_INSTRUCTIONS FOR THE TASK:_
In the records below, begin at the line that has "DFT results" and stop after the line that has "With r2SCAN, we obtain for Sm$_2$Ni$_3$Si$_5$"; quote those lines verbatim and nothing more.

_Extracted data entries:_

◇ ◇ ◇ ◇ ◇ ◇ ◇

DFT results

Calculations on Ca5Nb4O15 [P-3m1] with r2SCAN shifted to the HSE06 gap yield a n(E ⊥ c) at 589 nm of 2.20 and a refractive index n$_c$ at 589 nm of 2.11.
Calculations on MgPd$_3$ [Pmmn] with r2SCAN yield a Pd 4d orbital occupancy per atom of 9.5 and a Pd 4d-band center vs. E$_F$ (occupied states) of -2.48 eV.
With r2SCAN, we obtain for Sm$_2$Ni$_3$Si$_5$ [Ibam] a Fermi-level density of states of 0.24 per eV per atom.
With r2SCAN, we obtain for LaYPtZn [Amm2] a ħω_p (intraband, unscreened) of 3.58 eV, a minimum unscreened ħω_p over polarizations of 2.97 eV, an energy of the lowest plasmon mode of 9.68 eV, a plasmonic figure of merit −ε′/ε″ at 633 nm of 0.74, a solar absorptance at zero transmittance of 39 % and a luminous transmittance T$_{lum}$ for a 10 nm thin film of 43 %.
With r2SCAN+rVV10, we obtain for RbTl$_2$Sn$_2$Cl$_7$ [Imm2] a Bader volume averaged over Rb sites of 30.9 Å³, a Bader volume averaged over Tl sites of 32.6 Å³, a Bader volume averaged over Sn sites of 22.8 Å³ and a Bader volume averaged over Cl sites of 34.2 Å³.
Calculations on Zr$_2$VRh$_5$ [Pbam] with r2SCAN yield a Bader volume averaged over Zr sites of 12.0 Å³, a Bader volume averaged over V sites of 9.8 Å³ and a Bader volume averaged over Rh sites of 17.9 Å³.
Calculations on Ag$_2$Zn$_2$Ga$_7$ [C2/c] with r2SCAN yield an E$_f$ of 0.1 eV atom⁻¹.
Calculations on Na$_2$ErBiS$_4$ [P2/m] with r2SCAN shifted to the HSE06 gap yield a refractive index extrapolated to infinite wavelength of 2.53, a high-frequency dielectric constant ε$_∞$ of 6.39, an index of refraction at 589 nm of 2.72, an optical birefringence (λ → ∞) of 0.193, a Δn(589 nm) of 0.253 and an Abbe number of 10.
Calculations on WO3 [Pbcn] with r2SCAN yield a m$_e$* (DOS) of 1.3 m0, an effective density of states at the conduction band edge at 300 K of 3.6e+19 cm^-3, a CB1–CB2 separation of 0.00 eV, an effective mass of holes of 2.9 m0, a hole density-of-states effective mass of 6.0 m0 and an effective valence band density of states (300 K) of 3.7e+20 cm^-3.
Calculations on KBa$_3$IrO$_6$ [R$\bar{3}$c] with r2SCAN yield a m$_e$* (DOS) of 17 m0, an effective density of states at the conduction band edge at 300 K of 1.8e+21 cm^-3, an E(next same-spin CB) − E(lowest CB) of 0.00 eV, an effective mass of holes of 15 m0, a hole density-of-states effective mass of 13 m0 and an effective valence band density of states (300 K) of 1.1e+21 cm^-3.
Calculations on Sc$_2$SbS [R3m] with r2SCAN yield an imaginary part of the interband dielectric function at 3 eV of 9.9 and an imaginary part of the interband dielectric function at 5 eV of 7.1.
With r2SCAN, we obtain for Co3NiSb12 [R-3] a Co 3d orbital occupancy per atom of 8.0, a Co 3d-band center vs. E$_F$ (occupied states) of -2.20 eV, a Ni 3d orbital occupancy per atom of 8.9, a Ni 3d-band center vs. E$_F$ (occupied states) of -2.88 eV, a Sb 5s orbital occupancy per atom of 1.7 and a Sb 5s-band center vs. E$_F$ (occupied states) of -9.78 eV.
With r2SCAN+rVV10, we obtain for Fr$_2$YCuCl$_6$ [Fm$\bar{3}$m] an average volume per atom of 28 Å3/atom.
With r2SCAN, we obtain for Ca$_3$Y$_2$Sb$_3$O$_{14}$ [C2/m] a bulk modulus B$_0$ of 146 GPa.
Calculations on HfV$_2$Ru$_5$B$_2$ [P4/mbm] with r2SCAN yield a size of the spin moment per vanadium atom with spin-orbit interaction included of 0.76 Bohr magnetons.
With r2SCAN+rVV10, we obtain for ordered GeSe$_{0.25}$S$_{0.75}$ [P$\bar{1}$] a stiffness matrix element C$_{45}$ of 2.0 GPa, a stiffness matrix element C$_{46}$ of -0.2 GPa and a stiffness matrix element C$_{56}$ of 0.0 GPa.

◇ ◇ ◇ ◇ ◇ ◇ ◇

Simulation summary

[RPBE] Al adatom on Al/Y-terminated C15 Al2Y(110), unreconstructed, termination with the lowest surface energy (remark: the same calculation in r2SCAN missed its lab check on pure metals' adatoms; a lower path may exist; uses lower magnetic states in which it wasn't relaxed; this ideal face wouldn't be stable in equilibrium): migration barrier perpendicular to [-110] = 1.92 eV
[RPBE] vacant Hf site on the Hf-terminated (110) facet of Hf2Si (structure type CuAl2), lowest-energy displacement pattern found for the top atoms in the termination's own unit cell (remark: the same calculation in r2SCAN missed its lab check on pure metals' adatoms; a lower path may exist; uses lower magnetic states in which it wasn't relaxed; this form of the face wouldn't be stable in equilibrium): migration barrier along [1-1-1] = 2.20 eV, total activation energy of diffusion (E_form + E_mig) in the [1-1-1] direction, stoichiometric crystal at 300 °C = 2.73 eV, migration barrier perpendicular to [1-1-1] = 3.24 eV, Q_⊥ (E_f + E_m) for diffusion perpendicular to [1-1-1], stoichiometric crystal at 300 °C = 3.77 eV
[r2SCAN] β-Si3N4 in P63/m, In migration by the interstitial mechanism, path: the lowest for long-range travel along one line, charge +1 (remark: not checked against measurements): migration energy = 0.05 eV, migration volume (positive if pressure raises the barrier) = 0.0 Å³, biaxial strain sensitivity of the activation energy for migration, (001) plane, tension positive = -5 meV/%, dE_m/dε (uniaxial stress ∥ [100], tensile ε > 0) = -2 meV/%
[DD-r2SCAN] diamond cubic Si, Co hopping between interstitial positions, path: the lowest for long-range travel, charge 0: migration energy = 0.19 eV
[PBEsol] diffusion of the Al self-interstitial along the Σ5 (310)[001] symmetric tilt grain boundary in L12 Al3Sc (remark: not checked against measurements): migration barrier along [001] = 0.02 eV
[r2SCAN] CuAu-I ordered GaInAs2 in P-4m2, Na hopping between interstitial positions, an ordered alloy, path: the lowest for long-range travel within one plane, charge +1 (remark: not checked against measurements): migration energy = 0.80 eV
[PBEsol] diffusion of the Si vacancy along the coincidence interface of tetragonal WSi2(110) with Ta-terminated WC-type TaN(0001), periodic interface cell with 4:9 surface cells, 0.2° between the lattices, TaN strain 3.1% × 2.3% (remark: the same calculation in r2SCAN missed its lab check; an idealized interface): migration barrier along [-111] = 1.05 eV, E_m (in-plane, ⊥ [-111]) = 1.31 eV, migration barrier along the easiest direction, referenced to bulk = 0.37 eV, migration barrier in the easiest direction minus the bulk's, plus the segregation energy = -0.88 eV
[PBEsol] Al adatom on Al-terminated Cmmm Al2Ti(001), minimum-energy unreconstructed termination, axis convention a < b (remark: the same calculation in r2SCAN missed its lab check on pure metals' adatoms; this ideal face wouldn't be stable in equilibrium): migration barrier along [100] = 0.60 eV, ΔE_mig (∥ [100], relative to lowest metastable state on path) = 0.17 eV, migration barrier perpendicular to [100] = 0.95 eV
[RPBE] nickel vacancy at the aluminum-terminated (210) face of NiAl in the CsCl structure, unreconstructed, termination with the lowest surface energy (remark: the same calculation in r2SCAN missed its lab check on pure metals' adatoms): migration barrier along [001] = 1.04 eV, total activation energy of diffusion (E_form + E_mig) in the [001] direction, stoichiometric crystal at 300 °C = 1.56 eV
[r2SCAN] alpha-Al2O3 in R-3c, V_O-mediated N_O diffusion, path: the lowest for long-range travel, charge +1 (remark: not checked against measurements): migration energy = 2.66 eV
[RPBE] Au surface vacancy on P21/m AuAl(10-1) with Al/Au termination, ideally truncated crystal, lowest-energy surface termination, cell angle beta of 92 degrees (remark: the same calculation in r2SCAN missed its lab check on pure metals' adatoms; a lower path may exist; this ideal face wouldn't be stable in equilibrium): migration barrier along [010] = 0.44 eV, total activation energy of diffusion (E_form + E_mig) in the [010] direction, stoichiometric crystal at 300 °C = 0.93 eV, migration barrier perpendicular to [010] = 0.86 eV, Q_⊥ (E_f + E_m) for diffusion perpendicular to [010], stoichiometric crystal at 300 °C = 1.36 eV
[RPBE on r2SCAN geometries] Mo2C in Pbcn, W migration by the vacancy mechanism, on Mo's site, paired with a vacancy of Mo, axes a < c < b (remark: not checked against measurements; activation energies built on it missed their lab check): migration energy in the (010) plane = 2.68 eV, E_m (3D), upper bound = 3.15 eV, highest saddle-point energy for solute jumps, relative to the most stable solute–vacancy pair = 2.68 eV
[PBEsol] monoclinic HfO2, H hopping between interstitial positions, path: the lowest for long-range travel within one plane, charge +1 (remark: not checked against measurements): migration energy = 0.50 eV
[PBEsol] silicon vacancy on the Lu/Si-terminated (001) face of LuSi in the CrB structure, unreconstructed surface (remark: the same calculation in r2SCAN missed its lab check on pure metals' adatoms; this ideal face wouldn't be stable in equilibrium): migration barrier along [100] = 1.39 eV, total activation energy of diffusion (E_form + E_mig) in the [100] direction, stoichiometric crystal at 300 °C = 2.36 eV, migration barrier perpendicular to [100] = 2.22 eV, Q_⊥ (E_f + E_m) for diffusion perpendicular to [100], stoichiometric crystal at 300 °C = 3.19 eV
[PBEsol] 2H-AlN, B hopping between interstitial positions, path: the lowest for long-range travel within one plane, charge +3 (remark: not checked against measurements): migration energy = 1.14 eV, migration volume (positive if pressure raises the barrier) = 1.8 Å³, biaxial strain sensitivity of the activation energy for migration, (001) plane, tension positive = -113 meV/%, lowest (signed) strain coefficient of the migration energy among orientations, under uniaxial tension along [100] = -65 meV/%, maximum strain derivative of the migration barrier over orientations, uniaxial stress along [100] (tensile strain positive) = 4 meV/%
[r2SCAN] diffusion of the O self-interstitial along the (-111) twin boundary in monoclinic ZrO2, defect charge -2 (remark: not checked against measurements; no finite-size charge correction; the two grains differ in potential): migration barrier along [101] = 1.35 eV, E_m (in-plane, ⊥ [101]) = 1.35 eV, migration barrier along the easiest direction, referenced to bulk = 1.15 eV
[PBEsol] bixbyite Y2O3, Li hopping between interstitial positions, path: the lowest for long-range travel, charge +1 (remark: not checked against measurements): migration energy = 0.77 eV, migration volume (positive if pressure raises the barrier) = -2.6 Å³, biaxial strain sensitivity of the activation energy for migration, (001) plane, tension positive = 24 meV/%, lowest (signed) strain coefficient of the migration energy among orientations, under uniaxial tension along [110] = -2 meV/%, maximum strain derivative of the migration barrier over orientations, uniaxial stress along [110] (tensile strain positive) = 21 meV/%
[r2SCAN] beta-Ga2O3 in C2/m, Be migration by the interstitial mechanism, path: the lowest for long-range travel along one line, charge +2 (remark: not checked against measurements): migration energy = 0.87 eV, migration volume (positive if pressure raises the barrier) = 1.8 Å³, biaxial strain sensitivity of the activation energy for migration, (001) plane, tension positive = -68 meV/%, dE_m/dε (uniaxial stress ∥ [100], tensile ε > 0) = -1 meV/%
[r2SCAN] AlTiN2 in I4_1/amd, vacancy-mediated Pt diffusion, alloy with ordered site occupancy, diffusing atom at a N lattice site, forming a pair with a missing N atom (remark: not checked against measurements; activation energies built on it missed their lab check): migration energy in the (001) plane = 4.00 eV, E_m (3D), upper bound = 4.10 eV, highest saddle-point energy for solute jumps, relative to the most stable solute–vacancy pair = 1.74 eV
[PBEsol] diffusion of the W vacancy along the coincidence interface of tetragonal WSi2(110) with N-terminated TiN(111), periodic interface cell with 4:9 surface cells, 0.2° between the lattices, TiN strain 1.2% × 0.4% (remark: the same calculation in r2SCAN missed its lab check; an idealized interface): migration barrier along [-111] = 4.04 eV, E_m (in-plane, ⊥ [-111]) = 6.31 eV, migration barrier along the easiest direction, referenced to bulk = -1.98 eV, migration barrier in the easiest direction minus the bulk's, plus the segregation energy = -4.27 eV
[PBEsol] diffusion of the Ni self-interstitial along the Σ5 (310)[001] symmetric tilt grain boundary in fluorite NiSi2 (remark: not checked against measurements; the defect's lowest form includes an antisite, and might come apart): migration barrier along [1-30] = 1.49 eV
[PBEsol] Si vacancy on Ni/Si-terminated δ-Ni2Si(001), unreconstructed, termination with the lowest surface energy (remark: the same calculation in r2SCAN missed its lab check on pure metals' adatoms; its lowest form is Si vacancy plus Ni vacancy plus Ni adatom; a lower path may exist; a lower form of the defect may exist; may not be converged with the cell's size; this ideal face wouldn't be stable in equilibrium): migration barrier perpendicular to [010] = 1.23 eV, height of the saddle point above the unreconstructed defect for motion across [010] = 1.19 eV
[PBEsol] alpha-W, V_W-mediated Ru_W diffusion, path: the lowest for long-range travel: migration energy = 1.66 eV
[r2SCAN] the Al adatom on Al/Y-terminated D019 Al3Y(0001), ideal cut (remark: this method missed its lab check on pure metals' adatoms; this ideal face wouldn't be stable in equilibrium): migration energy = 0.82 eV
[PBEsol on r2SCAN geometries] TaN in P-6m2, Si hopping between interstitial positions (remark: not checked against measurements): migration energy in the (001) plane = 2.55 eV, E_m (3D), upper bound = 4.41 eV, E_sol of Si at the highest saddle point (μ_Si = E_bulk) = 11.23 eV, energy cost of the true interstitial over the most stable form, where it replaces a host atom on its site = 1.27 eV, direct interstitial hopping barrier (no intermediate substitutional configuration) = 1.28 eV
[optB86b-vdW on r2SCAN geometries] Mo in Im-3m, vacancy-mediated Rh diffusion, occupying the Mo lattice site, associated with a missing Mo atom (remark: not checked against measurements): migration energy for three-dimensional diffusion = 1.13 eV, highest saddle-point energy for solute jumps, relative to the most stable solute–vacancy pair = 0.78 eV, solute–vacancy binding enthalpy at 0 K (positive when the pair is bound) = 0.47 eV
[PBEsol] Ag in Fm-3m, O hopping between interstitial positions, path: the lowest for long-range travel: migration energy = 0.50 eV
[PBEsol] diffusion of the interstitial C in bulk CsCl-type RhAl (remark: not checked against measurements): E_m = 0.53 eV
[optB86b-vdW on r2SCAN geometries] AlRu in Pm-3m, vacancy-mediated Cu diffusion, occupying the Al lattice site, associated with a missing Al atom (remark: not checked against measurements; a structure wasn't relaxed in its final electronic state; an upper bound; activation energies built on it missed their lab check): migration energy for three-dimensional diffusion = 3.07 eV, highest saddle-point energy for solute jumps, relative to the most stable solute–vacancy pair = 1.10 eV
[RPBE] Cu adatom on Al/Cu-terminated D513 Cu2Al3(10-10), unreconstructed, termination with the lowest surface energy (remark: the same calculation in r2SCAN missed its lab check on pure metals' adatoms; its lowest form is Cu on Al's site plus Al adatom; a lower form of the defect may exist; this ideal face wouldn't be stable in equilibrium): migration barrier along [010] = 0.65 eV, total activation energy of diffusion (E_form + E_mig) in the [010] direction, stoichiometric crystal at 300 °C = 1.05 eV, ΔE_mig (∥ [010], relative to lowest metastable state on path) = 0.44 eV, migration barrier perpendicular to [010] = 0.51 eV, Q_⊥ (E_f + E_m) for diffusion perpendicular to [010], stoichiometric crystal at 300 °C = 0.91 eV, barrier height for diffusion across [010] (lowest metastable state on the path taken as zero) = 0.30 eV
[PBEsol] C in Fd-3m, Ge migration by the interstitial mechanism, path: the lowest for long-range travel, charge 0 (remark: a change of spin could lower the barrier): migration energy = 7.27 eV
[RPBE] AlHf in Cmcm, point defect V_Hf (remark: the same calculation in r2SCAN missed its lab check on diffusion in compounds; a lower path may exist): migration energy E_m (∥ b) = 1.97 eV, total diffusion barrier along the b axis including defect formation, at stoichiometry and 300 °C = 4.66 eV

◇ ◇ ◇ ◇ ◇ ◇ ◇

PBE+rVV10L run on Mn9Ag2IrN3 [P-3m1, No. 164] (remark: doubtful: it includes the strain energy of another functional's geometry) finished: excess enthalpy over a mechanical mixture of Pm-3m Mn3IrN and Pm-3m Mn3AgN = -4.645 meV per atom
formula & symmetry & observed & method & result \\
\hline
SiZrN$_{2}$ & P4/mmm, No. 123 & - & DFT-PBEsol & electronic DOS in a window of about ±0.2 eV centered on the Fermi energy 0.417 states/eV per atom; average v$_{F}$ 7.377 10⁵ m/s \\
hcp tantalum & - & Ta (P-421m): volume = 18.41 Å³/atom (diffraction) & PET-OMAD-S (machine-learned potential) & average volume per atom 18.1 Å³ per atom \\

◇ ◇ ◇ ◇ ◇ ◇ ◇

_RESULT OF THE TASK:_
DFT results

Calculations on Ca5Nb4O15 [P-3m1] with r2SCAN shifted to the HSE06 gap yield a n(E ⊥ c) at 589 nm of 2.20 and a refractive index n$_c$ at 589 nm of 2.11.
Calculations on MgPd$_3$ [Pmmn] with r2SCAN yield a Pd 4d orbital occupancy per atom of 9.5 and a Pd 4d-band center vs. E$_F$ (occupied states) of -2.48 eV.
With r2SCAN, we obtain for Sm$_2$Ni$_3$Si$_5$ [Ibam] a Fermi-level density of states of 0.24 per eV per atom.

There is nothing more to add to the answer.